Here are more easy sides to serve with chicken:
- Garlic Mashed Potatoes
- Basil Pesto Bread
- Jasmine Rice
- Tomato Burrata Salad
- Roasted Root Vegetables
- Oven Roasted Brussels Sprouts
- Sauteed Broccolini
How to Store and Reheat Leftovers
- Store any leftover chicken thighs and sauce airtight in the fridge for up to 4 days.
- Reheat leftover French onion chicken in the microwave, or in the oven at 325ºF until the chicken is hot throughout.
Will This Recipe Freeze Well?
- Yes! You can also freeze this French onion chicken for up to one month. Once the chicken is completely cool, seal the leftovers inside a freezer-safe bag or container.
- Thaw the chicken overnight in the fridge before reheating.
French Onion Chicken
- 6 skin-on, bone-in chicken thighs
- salt and fresh ground black pepper, to taste
- 1 teaspoon dried thyme
- ½ teaspoon sweet paprika
- 2 tablespoons olive oil
- 3 tablespoons olive oil
- 3 yellow onions, sliced into thin rings
- 1 teaspoon granulated sugar
- 2 tablespoons butter
- 3 cloves garlic, minced
- salt and fresh ground black pepper, to taste
- 1 cup dry white wine, like chardonnay
- 2 cups low sodium beef broth
- 8 ounces grated gruyere cheese
- chopped fresh parsley, for garnish
- Preheat oven to 375˚F.
- Season the chicken thighs with salt, pepper, thyme, and paprika.
- Heat 2 tablespoons olive oil in a large oven-safe skillet set over medium-high heat.
- Add the chicken thighs to the heated oil, skin-side down, and cook for 5 minutes. Flip over the chicken thighs and continue to cook for 5 more minutes. Add more oil, if needed.
- Remove chicken thighs from the pan and set them aside.
- Return the pan to the burner and add 3 tablespoons of olive oil. Reduce heat to medium-low and stir in the sliced onions. Stir in the sugar; cover with a lid and cook for 15 minutes.
- Remove the lid. Give it a stir and continue to cook for about 5 to 10 more minutes, or until the onions are very soft and caramelized. Add the butter, garlic, salt, and pepper, and cook for 2 minutes.
- Increase the heat to medium-high and stir in the wine; bring to a boil and cook for 4 minutes, or until half of the liquid is reduced. Stir in the beef broth and cook for 10 more minutes.
- Remove from the burner. Add chicken back into the skillet, arranged on top of the onions. Bake for 15 minutes.
- Remove from the oven and sprinkle with the cheese. Place back in the oven and cook until cheese is melted; about 3 to 5 more minutes.
- Remove from oven. Garnish with parsley and serve.

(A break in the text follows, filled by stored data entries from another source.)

crystal & symmetry & case & method & ΔE$_{f}$ [eV atom⁻¹] \\
\hline
FLiNi$_{3}$O$_{3}$ & P4/mmm & - & r2SCAN+U & -1.56 \\
Tl2Hg3S4 & Ibam & - & r2SCAN+rVV10 & -0.28 \\
SrHf3O4N2 & P1 & - & r2SCAN meta-GGA & -2.98 \\
Ba$_{3}$Bi$_{2}$Li & I4/mmm & - & DFT (PBE) & -0.82 \\
FrKS3 & Cmc21 & - & r2SCAN+rVV10 & -0.96 \\
Co$_{3}$Sn$_{4}$Ta$_{4}$ & P$\bar{4}$3m & - & r2SCAN meta-GGA & 0.00 \\
La2MnAlO6 & C2/m & - & r2SCAN+U & -3.33 \\
AsRhTe & P2$_{1}$3 & - & r2SCAN+rVV10 & -0.57 \\
Ba3TeS2 & P-3m1 & - & r2SCAN+rVV10 & -2.31 \\
CeNi2Pt3 & P6/mmm & - & DFT (PBE) & -0.63 \\
Au$_{3}$Ho & P2$_{1}$/m & - & DFT (PBE) & -0.71 \\
half-Heusler CoSbZr & - & - & r2SCAN+rVV10 & -0.78 \\
Cu$_{3}$NaTe$_{2}$ & R$\bar{3}$m & - & r2SCAN meta-GGA & -0.29 \\
Li2Th2Co15 & R-3m & - & r2SCAN meta-GGA & -0.02 \\
Ni$_{3}$O$_{6}$Rh & R3 & - & r2SCAN meta-GGA & -1.05 \\
Ga$_{6}$Ir$_{7}$Y$_{4}$ & Im$\bar{3}$m & - & DFT (PBE) & -0.75 \\
F$_{7}$Rb$_{3}$Si & Pm$\bar{3}$m & - & r2SCAN meta-GGA & -3.27 \\
AlBBaO$_{4}$ & F$\bar{4}$3m & - & r2SCAN meta-GGA & -3.06 \\
CuH$_{4}$Mn$_{2}$O$_{10}$Sn$_{2}$ & P2$_{1}$/c & - & PBE0 & -1.40 \\
Ba$_{2}$Cs$_{2}$O$_{9}$U$_{2}$ & C2 & without spin polarization & r2SCAN meta-GGA & -3.08 \\
MgN$_{2}$Ti & Fd$\bar{3}$m & - & r2SCAN meta-GGA & -1.56 \\
Ag$_{3}$GdIn$_{2}$ & R3m & - & r2SCAN meta-GGA & -0.17 \\
Li$_{4}$O$_{6}$OsSc & C2/m & - & r2SCAN meta-GGA & -2.29 \\
Cr$_{3}$Cs$_{2}$S$_{4}$ & Fmm2 & - & DFT (PBE) & -0.81 \\
SO$_{2}$ (sulfur(IV) oxide) & Aea2 & - & rev-vdW-DF2 & -1.08 \\
Cs2NaSbBr6 & Fm-3m & - & HSEsol & -1.42 \\
BeCMg & P4/nmm & - & r2SCAN+rVV10 & 0.03 \\
K2OsNbO6 & Fm-3m & - & r2SCAN meta-GGA & -2.13 \\
NaRh2Zn3 & P6/mmm & - & r2SCAN meta-GGA & -0.24 \\
LiOs & P-6m2 & - & r2SCAN meta-GGA & 0.17 \\
I$_{6}$Na$_{2}$Pt & P$\bar{3}$1m & - & r2SCAN+rVV10 & -0.62 \\
FeKO$_{6}$Si$_{2}$ & P1 & - & r2SCAN+U & -2.61 \\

- Chicken: This recipe uses chicken thighs, but if you want to use chicken breasts, please adjust the cooking time. Chicken breasts will need less time to cook through. Use an Instant Read Meat Thermometer to check for doneness. Chicken is cooked through when chicken’s internal temperature registers at 165˚F.
- Gruyere Cheese: I highly recommend using shredded Gruyere cheese for French Onion Chicken, but if you must use something else, you can try this recipe with Fontina or Emmental.
Nutritional info is an estimate and provided as courtesy. Values may vary according to the ingredients and tools used. Please use your preferred nutritional calculator for more detailed info.